By Karen Lynch | American Express Credit Intel Freelance Contributor
5 Min Read | November 30, 2020 in Money
More people are taking out personal loans lately – whether to consolidate debt, make a large purchase, or pay for some other important transaction. The rise may be due, in part, to increased access to personal loans via online lending. The U.S. Federal Reserve puts it this way: “Today, thanks in no small part to the marketing efforts of fintech firms, consumers recognize online lending as a convenient, fast, and simple way to obtain a loan.”1
Although current loan-application processes are streamlined, there’s still homework to do before applying for a personal loan. What can you do to improve your chance of qualifying? How can you get the most favorable terms? One thing that can make a big difference is whether you choose a secured personal loan or an unsecured personal loan.
Personal loans are all-purpose loans from banks, credit unions, and fintechs that you pay back in regular monthly installments.

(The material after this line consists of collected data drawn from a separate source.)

* CaPd5 in P6/mmm: r2SCAN with spin–orbit coupling (remark: not checked against measurements) spin-summed Fermi surface area 31.1 Å⁻², average Fermi velocity 4.72 ×10⁵ m/s, Fermi-level DOS per atom 0.871 states/(eV atom)
* clean Ir(111), O atom (in ClMoO2; bonded to Mo, and to Ir of the surface; one of 2 alike) of the adsorbed product of the step MoO2Cl2 → MoO2Cl* + Cl*, adsorbed at an areal density of 0.98/nm²: PBEsol ΔSCF on r2SCAN+rVV10 geometries (remark: not checked against measurements; the product may have lower forms) O 1s core-level shift (CLS) from O bound to Mo in gas-phase MoO2Cl2 after conversion to the vacuum scale by adding the adsorbate-free surface's work function -2.52 eV
* gas-phase reaction Li(MeCp) → Li + MeCp: ωB97M-V//PBE0-D3(BJ) (remark: not checked against measurements) DH_298 (bond dissociation enthalpy) 347.4 kJ mol⁻¹, Gibbs free energy of reaction at 298 K and 1 bar 306 kJ mol⁻¹, Gibbs free energy of reaction at 500 K and 1 bar 278 kJ mol⁻¹, Gibbs free energy of reaction at 700 K and 1 bar 250 kJ mol⁻¹
* clean NiSi(010) surface (indexed in Pnma with b as the shortest axis), C atom (bonded to H and 2 C, and to Ni of the surface; one of 2 alike) of intact adsorbed pyridine, adsorbed at an areal density of 0.89/nm²: r2SCAN ΔSCF on r2SCAN+rVV10 geometries (remark: not checked against measurements; the thin slab distorts; the surface is metastable, as it has a lower form) core-level C 1s binding-energy shift (relative to C bonded to H and 2 C in gaseous pyridine, 1.39 and 1.39 Å from its heavy neighbours, after adding the adsorbate-free surface's work function) -1.76 eV, initial-state part of the C 1s shift (relative to C bonded to H and 2 C in gaseous pyridine, 1.39 and 1.39 Å from its heavy neighbours, after adding the adsorbate-free surface's work function) 1.10 eV, final-state (screening) part of the C 1s shift (relative to C bonded to H and 2 C in gaseous pyridine, 1.39 and 1.39 Å from its heavy neighbours, after adding the adsorbate-free surface's work function) -2.86 eV
* non-crystalline In–Ga–Zn oxide with [In]:[Ga]:[Zn] = 2:1:1, O atom (bonded to 2 In and 1 Ga; 3.53 Å from the defect) at interstitial H (charge -1; as a hydroxyl; nearest metals Ga at 2.4 Å, Zn at 2.5 Å, In at 2.6 Å, Zn at 2.7 Å and Ga at 3.1 Å): LAK on r2SCAN geometries (remark: such values missed their lab check; a learned potential made the glass; metals trap two of the electrons, and in HSE06 such forms are almost never as stable as charge +1; includes a lasting rearrangement of the glass) ¹⁷O quadrupole coupling C_Q (eQV_zz/h) 4.51 MHz
* gas-phase dissociative electron attachment e⁻ + TaCl4(NHtBu) → TaCl3(NHtBu) + Cl⁻: PBE0-D3(BJ)//ωB97X-D3(BJ) (remark: not checked against measurements) thermodynamic threshold (T = 0 K) 0.21 eV
* reaction MoH2Cp2* + H* → MoH2(Cp)* + CpH* on Mo(110) precovered with 4.6 H per nm², slab area 1.75 × 10⁻¹⁴ cm² per cell: rev-vdW-DF2 (remark: the barrier may be too low, as DFT didn't follow the whole path; DFT didn't follow the whole path) d(Mo–C) at the transition state for the bond being cleaved 3.04 angstrom, C-H separation at the saddle point for the nascent bond 1.18 angstrom, rigid-slab imaginary frequency at the first-order saddle point, given as a positive number 92 cm-1, Q_ads^TS (Bader, net) -1.35 e, ZPVE correction to the forward barrier height 0.07 eV
* Ru(cyclo[CCHCHCHCH])Cp adsorbed on Ru(10-15): rev-vdW-DF2 (remark: this method missed its lab check) formation energy, ΔE_form, using solid Ru, CH4 gas and H2 gas as references 8.01 eV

They are usually categorized separately from more specific loan types, such as mortgages or student loans.
Personal loans represent the fastest-growing debt category in the U.S., according to the Experian credit reporting agency. Overall, personal loan balances grew 12% year-over-year in the second quarter of 2019 to $305 billion.2 Experian’s research also shows people taking out larger personal loans in recent years. Personal loans with balances of $30,000 or more increased 15% between 2014 and 2019, while balances of $20,000 to $25,000 rose 10%.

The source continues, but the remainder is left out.